Sauk Centre accepted girls from age 8 to 18, committed by court order for a crime. For stealing ten dollars and then violating her parole, Diane was incarcerated two years in Sauk Centre, an indeterminate sentence that depended on a parole board to decide when she could be released.
I believe Diane was sent to Sauk Centre because the judge felt she would have better care than her parents could provide. The judge probably was unacquainted with the reality of life in Sauk Centre for the girls there. Her experiences in Sauk Centre are thoroughly documented in the first chapter of Incorrigible, especially her intake process, itself traumatizing, her escape attempt, and her detention in solitary confinement for ten days.
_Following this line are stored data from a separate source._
First-principles data

HSE06 hybrid DFT gives trigonal NaLiIrCl6 (P-31c, No. 163) a computed VBM–CBM gap of 0.90 eV.
HSE06 hybrid DFT gives monoclinic CaNiSi4O10 (P2, No. 3) a computed VBM–CBM gap of 3.65 eV.
r2SCAN+rVV10 gives monoclinic Sn4GeSe6 (Cc, No. 9) a computed VBM–CBM gap of 0.80 eV.
r2SCAN meta-GGA predicts that tetragonal LaSnGe2 (P4/mmm, No. 123) has a computed VBM–CBM gap of 0.00 eV.
As measured, CoPS (pyrite-type derivative, tetragonal) has a band gap of 0.4 eV (298 K). HSE06 hybrid DFT predicts that CoPS (Pbca) has a computed VBM–CBM gap of 1.89 eV.
r2SCAN+rVV10 predicts that tetragonal La8SiBi5 (I-4, No. 82) has a computed VBM–CBM gap of 0.00 eV.
HSE06 hybrid DFT predicts that orthorhombic Li2SO4 (dilithium sulfate) (Cmcm, No. 63) has a computed VBM–CBM gap of 8.31 eV.
HSE06 hybrid DFT gives trigonal CsNiSbCl6 (P312, No. 149) a computed VBM–CBM gap of 3.44 eV.
HSE06 hybrid DFT predicts that rhombohedral AgTi4Se8 (R-3m, No. 166) has a computed VBM–CBM gap of 0.00 eV.
HSE06 hybrid DFT predicts that monoclinic Ba2CoBr6 (P21/c, No. 14) has a computed VBM–CBM gap of 3.85 eV.
r2SCAN meta-GGA predicts that orthorhombic V2Ga (Pnma, No. 62) has a computed VBM–CBM gap of 0.00 eV.
HSE06 hybrid DFT predicts that sanguite (KCuCl3) (P21/c) has a computed VBM–CBM gap of 2.93 eV.
HSE06 hybrid DFT predicts that orthorhombic RbNaPdSb2 (Cmcm, No. 63) has a computed VBM–CBM gap of 0.00 eV.
HSE06 hybrid DFT predicts that monoclinic BaNiRuO6 (C2, No. 5) has a computed VBM–CBM gap of 1.29 eV.
r2SCAN meta-GGA gives tetragonal Ca4Pd3Pt (P4/mmm, No. 123) a computed VBM–CBM gap of 0.00 eV.
r2SCAN+rVV10 predicts that monoclinic Cs2VTeSe2 (C2/m, No. 12) has a computed VBM–CBM gap of 0.81 eV.
r2SCAN meta-GGA predicts that monoclinic Am(HF)(BF4)2F (P21/m, No. 11) has a computed VBM–CBM gap of 0.58 eV.
HSE06 hybrid DFT gives monoclinic MgCl2·10H2O (C2/m, No. 12) a computed VBM–CBM gap of 6.54 eV.
HSE06 hybrid DFT predicts that monoclinic BaAcAlS4 (P21/m, No. 11) has a computed VBM–CBM gap of 2.86 eV.
r2SCAN meta-GGA gives tetragonal YMgPd4Ga2 (P4/mmm, No. 123) a computed VBM–CBM gap of 0.00 eV.
r2SCAN meta-GGA gives orthorhombic La6PtZn5 (Cmmm, No. 65) a computed VBM–CBM gap of 0.00 eV.
HSE06 hybrid DFT predicts that Mn3Cr4CmO12 (Im-3) has a computed VBM–CBM gap of 3.13 eV.
When Zn3Ta2O8 (C2/c) is measured, the band gap is 4.5 eV (powder, UV-Vis diffuse reflectance). HSE06 hybrid DFT predicts that monoclinic Zn3Ta2O8 (C2/c, No. 15) has a computed VBM–CBM gap of 5.46 eV.
HSE06 hybrid DFT predicts that orthorhombic K2C2O4 (potassium ethanedioate) (Pbam, No. 55) has a computed VBM–CBM gap of 4.43 eV.
HSE06 hybrid DFT predicts that monoclinic Rb2K3IO6 (C2/m, No. 12) has a computed VBM–CBM gap of 3.55 eV.
r2SCAN meta-GGA predicts that Na2ZnSiS4 (I-4) has a computed VBM–CBM gap of 3.89 eV.
HSE06 hybrid DFT gives orthorhombic Ga2SeS2 (Imm2, No. 44) a computed VBM–CBM gap of 1.66 eV.
HSE06 hybrid DFT gives hexagonal Na3La5Cl18 (P-6, No. 174) a computed VBM–CBM gap of 5.74 eV.
HSE06 hybrid DFT gives triclinic RbUH2Br8 (P-1, No. 2) a computed VBM–CBM gap of 2.81 eV.
HSE06 hybrid DFT predicts that triclinic Ba3SrSb2O9 (P-1, No. 2) has a computed VBM–CBM gap of 5.13 eV.
HSE06 hybrid DFT gives Ca10V6O25 (P-3) a computed VBM–CBM gap of 4.00 eV.
r2SCAN meta-GGA predicts that hexagonal La3PdGa3Ge2 (P-62m, No. 189) has a computed VBM–CBM gap of 0.00 eV.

In 2016 President Obama issued an executive order banning solitary confinement for all juvenile offenders in federal confinement. In international law, solitary confinement for juveniles has been banned and compared to torture. Nonetheless, several states continue the practice. In Diane’s case, its effects were both immediate and lifelong. Among other consequences she had phobias for her whole life, such as the inability to ride in elevators.
The measures Sauk Centre staff took to instill discipline in the girls under their care were commonly used in many states during that era. A 1974 made-for-TV movie called Born Innocent, starring Linda Blair, was based on the memoir of a former superintendent of an Oklahoma state school for girls, documenting the abuse suffered by girls in that state. Diane and I visited Sauk Centre in 1993 and spoke to the school’s superintendent. He said that the era when Diane was confined there was the “most repressive” time in its history. Some of the habits Diane learned while at the school lasted, like the trauma, all her life.